Wednesday, April 18, 2012

Redefining eBooks: Just Plain Text or a Richer Experience

The Department of Justice has accused the top six book publishers of New York City for colluding with Apple to set the price for eBooks at $12.99 to $14.99. Amazon wanted to set the price at $9.99, which caused so much outrage among the publishers that they sought a new kind of partnership that believed what they believed was the right price for eBooks, namely, Apple.

Publishers and booksellers think that the price of an eBook should be somewhere between the price of a mass market paper back (MMPB), which currently hovers around $7.99, and a trade paperback (TPB), which is around $14.99. They believe that this way, the loss in eBook version of hardcovers (HC), which are usually around $25.99, is recouped in eBook version of MMPBs.

Consumers, on the other hand, think that the price of eBooks is incredibly hyped. They believe that the price should be around $5.99 (some even suggest $3.99). The thinking here is that there are no printing, storage, and shipping costs associated with eBooks. Yes, there are production costs, such as editorial and artwork, but those are shared with the print versions. So the price of the book should be lower than the price of a MMPB.

In my opinion, the reason behind this assumption by consumers is because an eBook is nothing more than a digitally available file of the text that can be found in the pages of a MMPB.

You could argue that a HC and MMPB versions of the same book (the latter of which is usually released a year after the former) have the exact same text. That is true. However, the HC provides the value-add of, what hardware electronic manufacturers call "form factor." The HCs come with dust jackets, end papers, good quality paper, and a satisfying heft and look on the bookshelf. This justifies their price.

Similarly, a TPB shares the same text as the MMPB version of a book, but again "form factor" comes into play: the height, the slimness, the texture of the pages, the book and page design, and for some, the image of reading "literature," since most of non-genre books are published in TPB.

The advantages of a MMPB over HC and TPB is ease of use: holding it up, reading in bed/bath/beach, and carrying it around.

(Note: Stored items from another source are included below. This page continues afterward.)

# A fitted model's guesses

[an ML model of a dielectric-dependent hybrid + SOC] interface of La0.5Bi0.5Al0.25Sc0.75O3 with lanthanum scandate on a (001) Ba0.5Ca0.5TiO3 substrate (remark: this method failed a lab check): electron barrier from the first layer into the second = 1.68 eV
[an ML model of a dielectric-dependent hybrid + SOC] β-Al1.5Ga0.5O3/β-Al0.75Ga1.25O3 on β-Ga2O3(−201) (remark: this method failed a lab check): electron barrier from the first layer into the second = -0.63 eV
[an ML model of a dielectric-dependent hybrid + SOC] interface of LaAlxSc1−xO3 (x = 0.25) with BiAlxSc1−xO3 (x = 0.25) on a (001) KTaO3 substrate (remark: this method failed a lab check): electron barrier from the first layer into the second = -1.96 eV
[an ML model of a dielectric-dependent hybrid + SOC] interface of β-Ga2O3 with β-(AlxIn1−x)2O3 (x = 0.75) on a (010) β-Al0.5In0.5GaO3 substrate (remark: this method failed a lab check): electron barrier from the first layer into the second = 0.86 eV
[an ML model of a dielectric-dependent hybrid + SOC] interface of β-(AlxGa1−x)2O3 (x = 0.375) with β-AlxIn1−xGaO3 (x = 0.5) on a (010) β-Al0.25Ga1.75O3 substrate (remark: this method failed a lab check): electron barrier from the first layer into the second = -0.93 eV
[an ML model of a dielectric-dependent hybrid + SOC] interface of La0.5Bi0.5Al0.75Sc0.25O3 with barium titanate on a (001) NdGaO3 substrate (remark: this method failed a lab check): electron barrier from the first layer into the second = -1.26 eV
[an ML model of a dielectric-dependent hybrid + SOC] interface of β-(InxGa1−x)2O3 (x = 0.25) with β-(AlxGa1−x)2O3 (x = 0.375) on a (010) β-In0.25Ga1.75O3 substrate (remark: this method failed a lab check): electron barrier from the first layer into the second = 1.13 eV
[an ML model of a dielectric-dependent hybrid + SOC] interface of La0.5Y0.5Al0.5In0.5O3 with KTaxNb1−xO3 (x = 0.5) on a (001) SrTiO3 substrate (remark: this method failed a lab check): electron barrier from the first layer into the second = -2.99 eV
[an ML model of a dielectric-dependent hybrid + SOC] BiYO3/K0.5Ag0.5NbO3 on SrTiO3(001) (remark: this method failed a lab check): electron barrier from the first layer into the second = -1.73 eV
[an ML model of a dielectric-dependent hybrid + SOC] interface of LaxBi1−xScO3 (x = 0.5) with LaAlxLu1−xO3 (x = 0.75) on a (001) YGa0.25Lu0.75O3 substrate (remark: this method failed a lab check): electron barrier from the first layer into the second = 1.68 eV
[an ML model of a dielectric-dependent hybrid + SOC] PbSnO3/NaSbO3 on SrTiO3(001) (remark: this method failed a lab check): electron barrier from the first layer into the second = -1.29 eV
[an ML model of a dielectric-dependent hybrid + SOC] interface of Ba0.5Ca0.5Zr0.75Ge0.25O3 with BiGaxSc1−xO3 (x = 0.25) on a (001) KTaO3 substrate (remark: this method failed a lab check): electron barrier from the first layer into the second = -0.89 eV
[an ML model of a dielectric-dependent hybrid + SOC] interface of BaxSr1−xTiO3 (x = 0.5) with Ba0.5Pb0.5Zr0.5Ge0.5O3 on a (001) NdGaO3 substrate (remark: this method failed a lab check): electron barrier from the first layer into the second = 1.32 eV
[an ML model of a dielectric-dependent hybrid + SOC] interface of BaxSr1−xTiO3 (x = 0.5) with Sr0.5Pb0.5Zr0.5Ge0.5O3 on a (001) NaNbO3 substrate (remark: this method failed a lab check): electron barrier from the first layer into the second = 1.53 eV
[an ML model of a dielectric-dependent hybrid + SOC] interface of lead metastannate with sodium tantalate on a (001) YInO3 substrate (remark: this method failed a lab check): electron barrier from the first layer into the second = 0.33 eV
[an ML model of a dielectric-dependent hybrid + SOC] interface of β-AlxIn1−xGaO3 (x = 0.5) with β-(InxGa1−x)2O3 (x = 0.125) on a (001) β-Al0.5In0.25Ga1.25O3 substrate (remark: this method failed a lab check): electron barrier from the first layer into the second = -0.13 eV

An argument could be made that an eBook similarly has a very different form factor from a MMPB, with easy-to-read text on a light eReader that allows searching within the text. So the eBook should be able to command it's own niche for pricing.

From a consumer's point of view, however, the purchase of the eReader with its host of features, is completely decoupled from the purchase of a book. An eReader allows the reader to read innumerable books, not just one particular book, meaning, the eReader reading experience is not tied to the book being read. So the eBook is once again reduced to mere text, at which point, it's no different from the lowest print version of the text, namely the MMPB.

What completely astounds me is that in all these shenanigans in deciding on the price for an eBook nobody seems to have given one thought to innovating the content of an eBook.

Instead of trying to pass off the same-old, same-old as the new new, why not truly provide something new? Give the reader a reason (or a dozen) to pay more for digital content. Provide them with features on the digital version that they will not find in any of the print versions, thereby, redefining the "form factor" of an eBook. This might induce people to pay a premium $12.99 for it or to own multiple copies of a book (print and electronic).

What do I mean by extra features? This is not just more text, such as deleted scenes, interviews, author's notes, or readers' guides, added to the back of the main book. This could easily be added to print books, too, so this is nothing cool.

Let's choose the example of a historical novel. What if an architectural detail, the name of a famous painter, a seminal event, etc. were hotspots in the story? If the reader were to tap on it, a balloon would pop up with detailed information, including a picture if appropriate, about the topic. The author has already done the research and could easily code the text of her manuscript with these tidbits, which could be stripped from the production of print books, but highlighted in the electronic versions.

Publishers could host additional content on their websites, provided by the authors, hot-linked to from within the eBooks, such as musical pieces, an online viewing of a museum's art gallery, recipes of historical foods, and so on. For a nonfiction book, the bibliography could be hyperlinked to the actual papers and books on the Internet. The website tie-in would give the publishers another way to brand their eBooks.

What this does is gives the reader an incentive to plunk down their hard-earned money for something new and different, rather than an entitlement demand from publishers for the same text. What it also does is that it respects and leverages the electronic medium to change the conversation about books. Now a book is no longer passive text on the page, but an interactive reader experience.

It's time for the publishers to forge ahead into the 21st century and own the new medium instead of vainly trying to confine it to the standards of the medium from the 15th century.